| HN Mirror

Y	Hacker News new \| ask \| show \| jobs

by cube2222 1366 days ago

SPyQL is really cool and its design is very smart, with it being able to leverage normal Python functions!

As far as similar tools go, if you're interested, I recommend taking a look at DataFusion[0], dsq[1], and OctoSQL[2].

DataFusion is a very (very very) fast command-line SQL engine but with limited support for data formats.

dsq is based on SQLite which means it has to load data into SQLite first, but then gives you the whole breath of SQLite, it also supports many data formats, but is slower at the same time.

OctoSQL is faster, extensible through plugins, and supports incremental query execution, so you can i.e. calculate and display a running group by + count while tailing a log file. It also supports normal databases, not just file formats, so you can i.e. join with a Postgres table.

[0]: https://github.com/apache/arrow-datafusion

[1]: https://github.com/multiprocessio/dsq

[2]: https://github.com/cube2222/octosql

Disclaimer: Author of OctoSQL

3 comments

mytherin 1366 days ago

You may also want to have a look at the DuckDB command line client [1]. The shell itself is based on the SQLite client, and DuckDB can be used to natively query CSV and Parquet files. Using extensions, DuckDB can also query SQLite and Postgres databases, and query files over HTTPS and S3.

The command line client also has some nifty features like syntax highlighting, and context-aware auto-complete that is coming in the next release.

[1] https://duckdb.org/docs/installation/

Disclaimer: working on DuckDB

link

Beltalowda 1366 days ago

One thing I really miss in the DuckDB is that it doesn't insert the entire query if you use C-p/Up arrow for multi-line queries (it just cycles through the lines of the query). This behaviour is inherited from SQLite, and it trips me up every time even after years of SQLite CLI usage.

link

dmoura 1366 days ago

DuckDB is great! I love what you guys are building. The main gap for me is native support of JSON (lines), like you have for CSV and Parquet.

link

zX41ZdbW 1366 days ago

Here is a comparison of various SQL engines in command line: https://github.com/dcmoura/spyql/blob/master/notebooks/json_...

link

mildbyte 1366 days ago

And if you're looking for a similar experience (very fast analytical SQL queries) but over HTTP, for example, to power a public dashboard or a visualization, you can try ROAPI [0] or Seafowl [1], also built on top of DataFusion (disclaimer: working on Seafowl):

[0]: https://github.com/roapi/roapi

[1]: https://github.com/splitgraph/seafowl

link

cube2222 1366 days ago

That's what I thought about ROAPI as well, until I benchmarked it, and it ended up being very slow[0].

[0]: https://news.ycombinator.com/item?id=32970495

link

mildbyte 1366 days ago

It could be the NDJSON parser (DF source: [0]) or could be a variety of other factors.
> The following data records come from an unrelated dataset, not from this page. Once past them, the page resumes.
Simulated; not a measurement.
{"formula": "Mo2Rh9Cu", "space_group": "P4/mmm", "property": "optical response and colour of a metal", "method": {"name": "r²SCAN", "program": "dft", "known_error": "In our tests on 21 metals, its reflectance near 633 nm missed the measured one by 4 percentage points in the median, but by 19 to 28 in copper, TiN and AuAl₂, and in an earlier test by 38 in VN."}, "notes": ["The spectrum is that of independent particles, without local fields or spin–orbit coupling. The free electrons' damping isn't calculated, but taken as 0.1 eV. The transitions between bands are smeared by 0.1 eV, and their lifetimes, which would smooth peaks and dips, are left out.", "A reflectance is a flat surface's at normal incidence, and the colour is that of its mirror reflection in daylight. They and ε are means over polarisations. The film is free-standing and has that mean ε, and the sunlight is AM1.5G. The sphere is far smaller than the wavelength, and a value for a range is a mean over photon energy.", "The lowest plasmon is taken as the first energy at which ε₁ rises through zero with an ε₂ under 2, or under 5 if that zero is sharp. The strongest peak of energy loss can lie far higher. Over 8 eV ε₁ often grazes zero, so the plasmon can be many eV wide, and another zero could have counted. Its energy hasn't been tested against measurement."], "structure": {"cell": {"a": 3.816, "c": 11.381}, "sites": [["Mo", "2g", 0, 0, 0.3251], ["Rh", "1c", 0.5, 0.5, 0], ["Rh", "2e", 0, 0.5, 0.5], ["Rh", "2h", 0.5, 0.5, 0.3345], ["Rh", "4i", 0, 0.5, 0.1682], ["Cu", "1a", 0, 0, 0]], "relaxed_in": "r²SCAN", "starting_structure": "a calculated one from the Alexandria database"}, "values": {"unscreened_plasma_energy_of_free_electrons_eV": 5.21, "least_unscreened_plasma_energy_over_polarisations_eV": 4.24, "polarisation_of_plasmon_and_onset": "across c", "lowest_plasmon_eV": 9.6, "interband_onset_eV": null, "reflectance_percent": {"450 nm": 74, "550 nm": 75, "633 nm": 76, "650 nm": 76}, "permittivity_at_633_nm": {"ε1": -26, "ε2": 57}, "interband_ε2": {"0.5 eV": 78, "0.75 eV": 86, "1 eV": 94, "1.25 eV": 81, "1.5 eV": 69, "2 eV": 53, "3 eV": 23, "5 eV": 6.0}, "plasmonic_quality_−ε1/ε2_at_633_nm": 0.46, "colour_CIELAB": {"L*": 89, "a*": 1, "b*": 1, "C*": 1}, "sunlight_absorbed_by_an_opaque_piece_percent": 26, "daylight_through_a_10_nm_film_percent": 7, "width_of_hyperbolic_range_eV": 0.0, "absorption_of_a_small_sphere_in_water_um2_per_um3": {"400 to 700 nm": 6.2, "700 to 1350 nm": 1.9}, "mean_interband_ε2_from_800_to_2500_nm": 83}, "ground_state": {"method": "r²SCAN", "program": "dft", "energy_above_hull_meV_per_atom": 18, "magnetic_order": "none"}, "notes_on_the_results": {"notes": ["The free electrons' plasma energy is 5.21 eV (5.6 across c and 4.2 along c). The plasmon is given for light polarised across c, where the crystal conducts best. That polarisation's ε₁ first rises through zero at 0.65 eV, but with an ε₂ of 89 that is too damped to count as a plasmon. The lowest zero that is sharp, or has little loss, is the plasmon at 9.60 eV.", "Up to 8 eV, the mean ε₂ of the transitions between bands has a local peak of 96 at 0.9 eV. For light polarised across c, the ε₂ of the transitions between bands is already over 1 at 0.3 eV, the lowest energy that is looked at, so no onset is given. A clear window, in which it stays under 1 just above the plasmon, is looked for only where the plasmon lies under 5 eV.", "The absorption of a small sphere of it in water has no strong, clear peak between 0.5 and 5 eV, but rises to 58 μm² per μm³ by 5 eV. The sphere's plasmon needs ε₁ near −3.5 and a small ε₂.", "From 1.00 eV to 1.33 eV, ε₁ is negative for one polarisation and positive for another, and that is the widest of several such stretches. But to count as hyperbolic it has to be larger in size than ε₂ in both, and no such range is 0.05 eV wide. Within that stretch it comes nearest at 1.21 eV, where ε is −7.8 + 81i across c and 9.6 + 93i along c."]}, "run_times": {"this_property": ["r²SCAN single point with independent-particle optics (12 atoms, 384 k-points, 192-point k-mesh for the optics, 210 bands, k·p interpolation between the k-points): 4.2 min on 4 vCPUs (Intel Xeon)."]}}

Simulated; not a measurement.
{"formula": "MgInNpCl6", "space_group": "P-31c", "property": "relaxed structure and formation energy", "method": {"name": "r²SCAN+U (U = 1 eV on Np)", "program": "dft", "known_error": "On 18 oxides and halides of Np and Pu in our tests, each left out of the fit of its elements' energies, it missed measured formation enthalpies by 0.04 eV per atom on average, but, partly against estimated enthalpies, it put some halides 0.05 to 0.27 too low."}, "notes": ["A learned potential took the relaxation's first steps, and DFT finished it. No distortion of lower symmetry was looked for, except any that an order of spins or orbitals brings, so the crystal may be unstable against one.", "The values with spin–orbit coupling rest on a further run, with no atom moved and the spins started along c. All the others leave it out.", "The hull is built from a list of measured and predicted phases of these elements, in the same method. Most of those were relaxed by a learned potential and then loosely by DFT, which in a few left the potential's cell as it was.", "The energies of the metals with a U, and of O₂, F₂ and Cl₂, each have a shift that is fitted to measured formation enthalpies.", "In our tests on halides, partly against estimated enthalpies, the method favoured trivalent Np too much, by up to 0.25 eV per atom, which bears on the energy above the hull.", "The formation energy is relative to hcp Mg, tetragonal In, Np's fitted energy and Cl₂'s fitted energy.", "Our list of phases has no other structure of this formula, so none was compared.", "The moments on neptunium are the spins alone, without the orbital moment, which opposes the spin and is usually as large or larger. The real moments on neptunium, and their order, may be quite different, or they may vanish.", "Neptunium has no stable isotope, so this crystal is radioactive.", "The formation energy isn't corrected for spin–orbit coupling.", "In our tests on NpO₂ and PuO₂, the gap in r²SCAN+U was 0.9 to 1.4 eV too narrow (against the measured gaps in McCleskey et al., J. Appl. Phys. 113, 013515, 2013).", "With spin–orbit coupling a gap in r²SCAN+U is usually too narrow, so it needn't be nearer the real one than the gap without.", "r²SCAN+U can choose the wrong magnetic order, or give one to a crystal that really has none."], "caution": "Some of these results are doubtful; see the notes after them.", "structure": {"cell": {"a": 6.947, "c": 13.443}, "sites": [["Mg", "2c", "1/3", "2/3", 0.25], ["In", "2b", 0, 0, 0], ["Np", "2d", "2/3", "1/3", 0.25], ["Cl", "12i", 0.0267, 0.3822, 0.1418]], "relaxed_in": "r²SCAN+U (U = 1 eV on Np)", "before_relaxation": {"source": "a calculated one from the Alexandria database", "space_group": "P-31c", "cell": {"a": 6.941, "c": 13.744}, "sites": [["Mg", "2c", "1/3", "2/3", 0.25], ["In", "2b", 0, 0, 0], ["Np", "2d", "2/3", "1/3", 0.25], ["Cl", "12i", 0.0225, 0.3823, 0.1431]]}}, "values": {"formation_energy_eV_per_atom": -1.966, "energy_above_hull_meV_per_atom": 60, "band_gap_eV": 2.87, "gap_is_direct": false, "least_direct_gap_eV": 2.89, "density_g_per_cm3": 3.48, "volume_Å3_per_atom": 31.22, "magnetic_order": "ferromagnetic", "kind_of_order_is_decided_in_this_method": false, "net_moment_μB_per_formula_unit": 4.0, "band_gap_with_spin_orbit_eV": 2.72, "dimensions_of_bonding": 3, "is_polar": false, "nearest_neighbours_Å": {"Mg–Cl": 2.52, "Np–Cl": 2.76, "In–Cl": 3.2}, "neighbours": {"Mg": "6 Cl at 2.52 Å [MgCl₆ octahedron, angles 86 to 94°]", "In": "6 Cl at 3.20 Å [InCl₆ octahedron]", "Np": "6 Cl at 2.76 Å [NpCl₆ octahedron, angles 77 to 95°]", "Cl": "1 Mg at 2.52 Å, 1 Np at 2.76 Å and 1 In at 3.20 Å"}, "lowest_mixture_of_other_formulas": [{"formula": "MgInCl3", "space_group": "Pnma", "share_of_atoms": 0.556, "formation_energy_eV_per_atom": -1.678, "structure_is_by_analogy": true}, {"formula": "NpCl3", "space_group": "P6_3/m", "share_of_atoms": 0.444, "formation_energy_eV_per_atom": -2.461, "structure_is_from": "the Materials Project"}], "energy_above_that_mixture_meV_per_atom": 60}, "notes_on_the_results": {"notes": ["The lowest orders that were compared lie within 1 meV per magnetic atom of each other, so in this method the crystal would order only below about 10 K, if at all, unless other pairs of spins couple more strongly.", "Through its 6 Cl, Mg shares edges with 3 Np, and corners with 6 In. Through its 6 Cl, In shares corners with 6 Mg and 6 Np. Through its 6 Cl, Np shares edges with 3 Mg, and corners with 6 In.", "The magnetic order is undecided, since the lowest states are too close to rank with confidence.", "Occupations of the f shells' natural orbitals, out of 1 for each spin, with U = 1 eV on Np: Np, majority 1.00 × 2, 0.99 × 2, 0.05, 0.02 × 2 and minority 0.04, 0.03 × 2, 0.01 × 3, 0.00. These 5f orbitals are found without spin–orbit coupling, which would mix them, so the real states are combinations of them.", "The electrons with a U may settle in several states, and this is the lowest that a search found in this cell.", "The band gap is indirect, from a point near k = (0.12, 0.12, 0.02) to a point near k = (0.61, −0.28, 0.33). Both edges of the gap belong to the majority spin. The least direct gap within one spin lies at a point near k = (0.12, 0.12, 0.02). Here k is in the reciprocal axes of the conventional cell."]}, "run_times": {"relaxation_and_ground_state": ["The learned potential PET-OMat, first guess at the structure, which DFT may not use (18 atoms): 7 s on 4 vCPUs (AMD EPYC).", "r²SCAN+U single point, 8 runs (18 atoms, spin-polarised): from 34 s (12 k-points, light settings) to 2.2 min (32 k-points) on 4 vCPUs (Intel Xeon), summing to 8.0 min.", "r²SCAN+U single point, 4 runs (36 atoms, spin-polarised, light settings): from 9 s (9 k-points) to 82 s (16 k-points) on 16 vCPUs, summing to 2.7 min.", "r²SCAN+U search for the lowest filling of the orbitals, 2 runs (18 atoms, 12 k-points, spin-polarised, light settings): 34 to 43 s each on 4 vCPUs (Intel Xeon).", "r²SCAN+U relaxation, 3 runs (18 atoms, spin-polarised): from 25 s (75 k-points, 2 steps) to 2.5 min (32 k-points, 10 steps) on 16 vCPUs, summing to 4.6 min.", "r²SCAN+U single point with band energies, 4 runs (18 atoms, spin-polarised): from 23 s (75 k-points, bands at 31 k-points) to 60 s (75 k-points, bands at 30 k-points) on 16 vCPUs, summing to 2.5 min.", "r²SCAN+U+SOC single point with band energies, 2 runs (18 atoms, 12 k-points): 2.5 min (bands at 17 k-points) and 19 min (with a search for the band edges over many further k-points) on 16 vCPUs (Intel Xeon).", "Together these used 9.1 vCPU-hours."]}}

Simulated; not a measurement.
{"formula": "YPtSb", "space_group": "F-43m", "property": "point defect", "of": {"defect": "Pt vacancy"}, "method": {"name": "r²SCAN supercell at one k-point, searched from several starting structures in PBEsol, corrected for its size, and set against HSE06's band edges", "program": "VASP 6.6.1, with our DFT code for the band edges and the permittivity, and pydefect 0.10.1 for the correction", "known_error": "This sort of defect wasn't checked systematically, but donors' levels deeper than 0.1 eV were 0.4 eV from measured ones on average, and anion vacancies' 0.6 eV; formation energies were 0.5 eV off for Schottky and Frenkel pairs, nearly all in halides, and a like calculation of neutral oxygen vacancies was 0.8 eV off."}, "notes": ["The remaining notes are on the crystal's structure and ground state.", "The ground state's two gaps alone don't show whether spin–orbit coupling has inverted the bands.", "With spin–orbit coupling a gap in r²SCAN is usually too narrow, unless the bands are inverted, so it needn't be nearer the real one than the gap without."], "caution": "Some of these results are doubtful; see the notes after them.", "values": {"host_band_gap_eV": 0.79, "stable_charges": [0], "transition_levels": [], "formation_energy_with_fermi_level_at_valence_band_top_eV": {"0": 0.46}, "formation_energy_with_fermi_level_in_mid_gap_eV": 0.46, "growth_for_these_energies": {"favours_the_defect": "most", "chemical_potentials_from_elements_at_0_K_eV": {"Pt": -1.27}, "in_equilibrium_with": ["solid YSb from the Materials Project"]}, "opposite_growth": {"chemical_potentials_from_elements_at_0_K_eV": {"Pt": -0.38}, "in_equilibrium_with": ["solid PtSb₂ from the Materials Project", "solid YPt₃ from the Materials Project"], "adds_to_formation_energy_eV": 0.89}}, "structure": {"cell": {"a": 6.585}, "sites": [["Y", "4a", 0, 0, 0], ["Pt", "4c", 0.25, 0.25, 0.25], ["Sb", "4b", 0.5, 0.5, 0.5]], "relaxed_in": "r²SCAN", "starting_structure": "a measured one from the Crystallography Open Database"}, "ground_state": {"method": "r²SCAN", "program": "our DFT code", "energy_above_hull_meV_per_atom": 0, "magnetic_order": "none"}, "notes_on_the_results": {"notes": ["Charges from +2 to −2 were calculated, in a supercell of 48 atoms whose images lie 11.4 Å apart. There, at one mean-value k-point, away from Γ, VASP relaxed ten defect structures with PBEsol, and then, with r²SCAN, the best at each charge that the defect held. A relaxation stops, often at its first step in the second functional, once it is predicted to gain under 4 meV more in the first or 8 meV in the second, and that gain is counted. One that runs out of steps may have up to 50 meV left. The size correction (after Kumagai and Oba) uses a static permittivity of 19.3. Across a direct gap of only 0.46 eV that permittivity may be too large, and so the correction too small.", "Aligned by the mean electrostatic potential, HSE06's valence-band top lies 0.14 eV below r²SCAN's, and its conduction-band bottom 0.21 eV above r²SCAN's, whose gap is 0.44 eV with the supercell's settings. These values leave out spin–orbit coupling, which narrows the ground state's gap by 0.21 eV. Unless it is said below, a deep level stays put while those edges move, so its depth changes by that edge's shift.", "The defect is neutral at every Fermi level, with no level in the gap.", "At a charge of 0, its 4 nearest Y (at first 2.85 Å away) move about 0.15 Å inwards, and its 4 nearest Sb (at first 2.85 Å away) move about 0.05 Å outwards.", "The remaining notes are on the crystal's structure and ground state.", "Without spin–orbit coupling, a narrow gap in r²SCAN of a compound of Sb, Te, Hg or Tl can be too wide as well as too narrow."]}, "run_times": {"this_property": ["Our DFT code, r²SCAN single point (3 atoms, 5×5×5 k-mesh): 6 s on 4 vCPUs (AMD EPYC).", "Our DFT code, HSE06 single point (3 atoms, 6×6×6 k-mesh): 9 s on 16 vCPUs (AMD EPYC).", "Our DFT code, r²SCAN single point with band energies (3 atoms, 7×7×7 k-mesh, bands at 4 k-points): 5 s on 4 vCPUs (AMD EPYC).", "Our DFT code, r²SCAN DFPT Γ-point phonons, permittivity and Born charges with their ground state (3 atoms, 8×8×8 k-mesh, further k-points of its own for the field's response): 38 s on 4 vCPUs (AMD EPYC).", "pydefect, finite-size charge corrections, 8 runs: 2 to 3 s each on 4 vCPUs, summing to 20 s.", "Its runs, timed or not, include those on the perfect crystal, and any on an element, but not those behind its hull of competing phases."]}}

Looking at the ROAPI release archive [1], it doesn't ship with the definitive `columnq` binary from your comment (EDIT: it does, I was looking in the wrong place! https://github.com/roapi/roapi/releases/tag/columnq-cli-v0.3...), so it could also have something to do with compilation-time flags.

FWIW, we use the Parquet format with DataFusion and get very good speeds similar to DuckDB [2], e.g. 1.5s to run a more complex aggregation query `SELECT date_trunc('month', tpep_pickup_datetime) AS month, COUNT(*) AS total_trips, SUM(total_amount) FROM tripdata GROUP BY 1 ORDER BY 1 ASC)` on a 55M row subset of NY Taxi trip data.

[0]: https://github.com/apache/arrow-datafusion/blob/master/dataf...

[1]: https://github.com/roapi/roapi/releases/tag/roapi-v0.8.0

[2]: https://observablehq.com/@seafowl/benchmarks

link

cube2222 1366 days ago

Yes, DataFusion itself is definitely fast, no denying that.

link